You should not set your metadata to redundantly report the compression of the object:

gsutil setmeta -h "Content-Type:application/gzip" \
-h "Content-Encoding:gzip"

This implies you are uploading a gzip-compressed object that has been gzip-compressed a second time when that is not usually the case. When decompressive transcoding occurs on such an incorrectly reported object, the object is served identity encoded, but requesters think that they have received an object which still has a layer of compression associated with it. Attempts to decompress the object will fail.

a file that is not gzip-compressed should not be uploaded with the Content-Encoding: gzip. Doing so makes the object appear to be eligible for transcoding, but when requests for the object are made, attempts at transcoding fail.

Double compression

Some objects, such as many video, audio, and image files, not to mention gzip files themselves, are already compressed. Using gzip on such objects offers virtually no benefit: in almost all cases, doing so makes the object larger due to gzip overhead.
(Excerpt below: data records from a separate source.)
Computed values

| formula | space group | system | method | remark | result |
|---|---|---|---|---|---|
| EuBi₂O₄Cl | #123 | - | DFT (r2SCAN) | - | electronic density of states near the Fermi level (within about 0.4 eV) 0.121 states/eV per atom; spin polarisation in the vicinity of the Fermi level 99.82 %; max. atomic spin moment m_s 5.879 μ_B |
| atokite (Pd₃Sn) | - | chromium substitutional on tin (CrSn), 1 of 8 replaced | DFT (r2SCAN) | doubtful: the moment doesn't fit the electron count, so bands are partly filled on this k-mesh | calculated energy gap between occupied and unoccupied states 0.000 eV |
| V₄C₂Si | #63 | - | SOGGA | - | electronic density of states near the Fermi level (within about 0.4 eV) 0.601 states/eV per atom |
| CaMgNi₃O₈ | #8 | - | DFT-PBEsol | - | mixing enthalpy with respect to C2/m Ca₂Ni₃O₈ and C2/m Mg₂Ni₃O₈ 17.79 meV per atom |
| FeCo₆Ni₂ | #71 | - | DFT-PBEsol | without LO-TO splitting | ω_max(Γ) 289 1/cm |
| CaMg₅Ag₂(100) | #71 | d_slab = 5.4 Å | hybrid DFT (HSE06) | - | work function φ 3.5 eV |
| MgSnGeO3 | Cm | - | DFT (LDA) | - | atomic volume 15 Å^3/atom |
| Pb₄SnS₄Te(112̄0) | #160 | d_slab = 6.3 Å | HSE03 | doubtful: the cells may differ in a second way, such as a distortion that only some of them made, so their differences needn't come from the stated change | calculated smallest direct gap 1.038 eV |
| Fr4NaAg3S4 | C2/m | - | DFT-PBEsol | - | atomic volume 34 Å^3/atom |
| LaCu₂P₂ | #69 | - | DFT (r2SCAN) | - | cell length a 5.508 Å; lattice constant b 5.510 Å; c-axis lattice parameter 11.24 Å; calculated density 6.386 g/cm³; mean NN distance 2.508 Å; average distance d_avg from P to the 4 nearest atoms 2.353 Å |
| AcOH | R-3m | (10-10) surface, 4.8 Å film | DFT-PBEsol | - | ionization energy 3.7 eV |
| Cu₂HgSnS₂Te₂ | #42 | zinc substitutional on mercury (ZnHg), 1 of 4 replaced | DFT (r2SCAN) | - | cell length a 8.297 Å; lattice constant b 8.347 Å; c-axis lattice parameter 11.65 Å; ⟨d⟩ from the doped site to its 4 NNs 2.540 Å; per-atom volume change ΔV/V_0 -1.620 % |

For this reason, using gzip on compressed content is generally discouraged and may cause undesired behaviors.

For example, while Cloud Storage allows "doubly compressed" objects (that is, objects that are gzip-compressed but also have an underlying Content-Type that is itself compressed) to be uploaded and stored, it does not allow objects to be served in a doubly compressed state unless their Cache-Control metadata includes no-transform. Instead, it removes the outer, gzip, level of compression, drops the Content-Encoding response header, and serves the resulting object. This occurs even for requests with Accept-Encoding: gzip. The file that is received by the client thus does not have the same checksum as what was uploaded and stored in Cloud Storage, so any integrity checks fail.